High-Capacity O2-Type Layered Oxide Cathode Materials for Lithium-Ion Batteries: Ion-Exchange Synthesis and Electrochemistry

Abstract

The O2-type layered oxide cathode materials have attracted strong research interest recently because of their high specific capacity and their unique lattice structure that may help suppress the detrimental layer-to-spinel phase transition. These materials are metastable and commonly prepared through Li-Na exchange methods from the Na-containing P2-type oxides. Here we investigated the structural, chemical, and morphological changes during the ion-exchange processes in both the LiBr/hexanol solution and the LiNO3/LiCl molten salts. The solution method was more favorable in preparing high-capacity O2-type cathode materials, even though the structural reorganization was slower compared with the molten-salt method. The as-made O2-type cathode materials, contrary to the previous belief, were actually Li-deficient at their pristine states, but could accept more Li ions than that it was extracted during the first charge/discharge cycle.
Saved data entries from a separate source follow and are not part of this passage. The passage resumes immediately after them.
Crystal	Space group	System	Method	Remark	Result
triclinic Rb3ZnF6	P-1	in the unit cell of K3ZnF6	vdW-DF-C09	-	electronic density of states near the Fermi level (within about 0.2 eV) 0.757 states/eV per atom
CdZnGe2Sb4	I-4	-	DFT (LDA)	-	VRH shear modulus G 27.12 GPa; Hill Young's modulus EH 69.47 GPa; stiffness matrix element C11 78.28 GPa; stiffness matrix element C12 40.64 GPa; stiffness matrix element C13 40.42 GPa; stiffness matrix element C33 76.11 GPa
tetragonal RhNbO4	I4_1md	-	DFT (LDA)	-	calculated smallest direct gap 0.859 eV
Ag5InF8	I-4	-	SevenNet-0 (machine-learned potential)	-	bulk modulus K 61 GPa
La2RhAu	R3m	-	DFT-PBEsol	-	mean ρ0 × λ over crystal directions 28.08 10⁻¹⁶ Ω m²; product of resistivity and electron mean free path in the ab plane 27.42 10⁻¹⁶ Ω m²; c-axis resistivity–mean free path product 29.48 10⁻¹⁶ Ω m²; Poisson's ratio νH in the Hill approximation 0.361; longitudinal wave speed cL in a polycrystal 3.251 km/s; aggregate shear-wave velocity VS 1.515 km/s
GaAlNAs	Pmn21	-	PET-OMAD-S (machine-learned potential)	-	VRH shear modulus G 56.63 GPa; Hill Young's modulus EH 144.4 GPa; Poisson's ratio νH in the Hill approximation 0.275; hardness (Vickers, empirical estimate) 8.552 GPa; longitudinal wave speed cL in a polycrystal 6.055 km/s; aggregate shear-wave velocity VS 3.373 km/s
Y3AgAl3Ge2	P-62m	-	PET-MAD-S 1.6 (machine-learned potential)	-	lowest optical-branch frequency at the BZ center (negative for an imaginary mode) 89.82 1/cm
cubic LiHfIrGe	F-43m	-	DFT-PBEsol	-	lowest optical-branch frequency at the BZ center (negative for an imaginary mode) 165.1 1/cm; average κL at 300 K 12.69 W/mK; average lattice thermal conductivity of the isotopically pure crystal at 300 K 13.18 W/mK; ⟨ε∞⟩ 16.63; polarization-averaged long-wavelength refractive index 4.078; double refraction (ne − no) 0.000
tetragonal Ga2Se2Te	I4_1md	-2% uniaxial deformation along [001]	r²SCAN+D3(BJ)	-	calculated smallest direct gap 2.258 eV
BAl3P3As	Pmm2	-	SCAN	doubtful: it includes the strain energy of another functional's geometry	heat of formation -0.43 eV per atom
rhombohedral RbAuF6	R-3	-	DFT-PBEsol	-	static k value 5.6
rhombohedral FrFeF6	R-3m	in the unit cell of FrRuF6	HSE03	-	lowest optical-branch frequency at the BZ center (negative for an imaginary mode) 20.84 1/cm
orthorhombic ordered Mg0.25Cd0.75Se0.25Te0.75	Pmm2	-2% uniaxial deformation along [010]	DFT-PBEsol	-	calculated smallest direct gap 0.758 eV
triclinic Ti8Al2BiSb	P-1	-	DFT-PBEsol	-	longitudinal wave speed cL in a polycrystal 5.782 km/s; aggregate shear-wave velocity VS 3.228 km/s; Debye temperature from elastic constants 414.4 K
rhombohedral ordered Sc0.5Al0.5N	R-3m	at 10 gigapascals	DFT (LDA)	-	calculated bandgap 0.56 eV
Sc2PBi	P63/mmc	+1.5% biaxial strain in the (11-20) plane	DFT (r2SCAN)	-	electronic density of states near the Fermi level (within about 0.2 eV) 0.474 states/eV per atom; E_strain 4.070 meV atom⁻¹; average in-plane normal stress (+ tensile, − compressive) 1.746 GPa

Simulation summary

Q: What does PBE give for ordered Al0.75Ga0.25Sb (P-43m, #215)?
A: The cell length a is 6.228 angstrom, the mass per unit volume is 4.384 g cm⁻³, the average nearest-neighbor distance ⟨d_NN⟩ is 2.697 angstrom, the minimum first-shell distance around Sb is 2.697 angstrom and the distance from Sb to its farthest first-shell neighbor is 2.697 angstrom.

Q: What does PBE+U give for Eu3Ba2Ge7 (P-62m, #189)?
A: The cell length a is 9.549 angstrom and the c is 4.327 angstrom.

Q: What does PBE+U give for MnAg3Li5O6 (Cc, #9)?
A: The cell length a is 9.652 angstrom, the b lattice parameter is 5.904 angstrom, the c is 13.31 angstrom and the β (conventional cell) is 103.7 °.

Q: What does PBE give for Au3Co3O8 (R32, #155)?
A: The cell length a is 7.844 angstrom, the mass per unit volume is 8.671 g cm⁻³ and the average nearest-neighbor distance ⟨d_NN⟩ is 1.918 angstrom.

Task: estimate the PBEsol result for Co3Sn2S2 (R-3m).
Answer: cell length a 5.290 angstrom, c 12.98 angstrom, mass per unit volume 7.574 g cm⁻³ and average nearest-neighbor distance ⟨d_NN⟩ 2.282 angstrom
Measurements on it find a = 5.372, c = 13.197 Å (powder neutron diffraction at room temperature) and a density of 7.23 g/cm³ (rhombohedral, calculated from lattice parameters).

Task: estimate the PBE+U result for Ni3Ba2F10 (C2/m, #12).
Answer: cell length a 18.72 angstrom, b lattice parameter 6.016 angstrom, c 7.910 angstrom and β (conventional cell) 111.8 °
Measurements on it find a = 18.542, b = 5.958, c = 7.821 Å (diffraction structure determination, on the paper's own axes).

Task: estimate the rVV10 result for TiHf3S5Se3 (P3m1, #156).
Answer: cell length a 3.667 angstrom, c 23.81 angstrom, mass per unit volume 5.872 g cm⁻³ and average nearest-neighbor distance ⟨d_NN⟩ 2.573 angstrom

Task: estimate the PBE result for InCu2Fe2Mn (Cmc2_1, #36).
Answer: cell length a 4.721 angstrom, b lattice parameter 8.780 angstrom and c 8.103 angstrom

The O2-type cathode materials exhibited high capacities (up to 266 mAh g−1) but the cycle performance requires further improvements. XRD and Raman spectroscopy studies indicated that the structural changes in the bulk were quite reversible. Using a fluorinated electrolyte to address the interface instability improved the cycle performance. Our results provide a more complete understanding of the O2-type cathode materials and useful guidance in the design of low-cost, high-energy cathode materials for LIBs.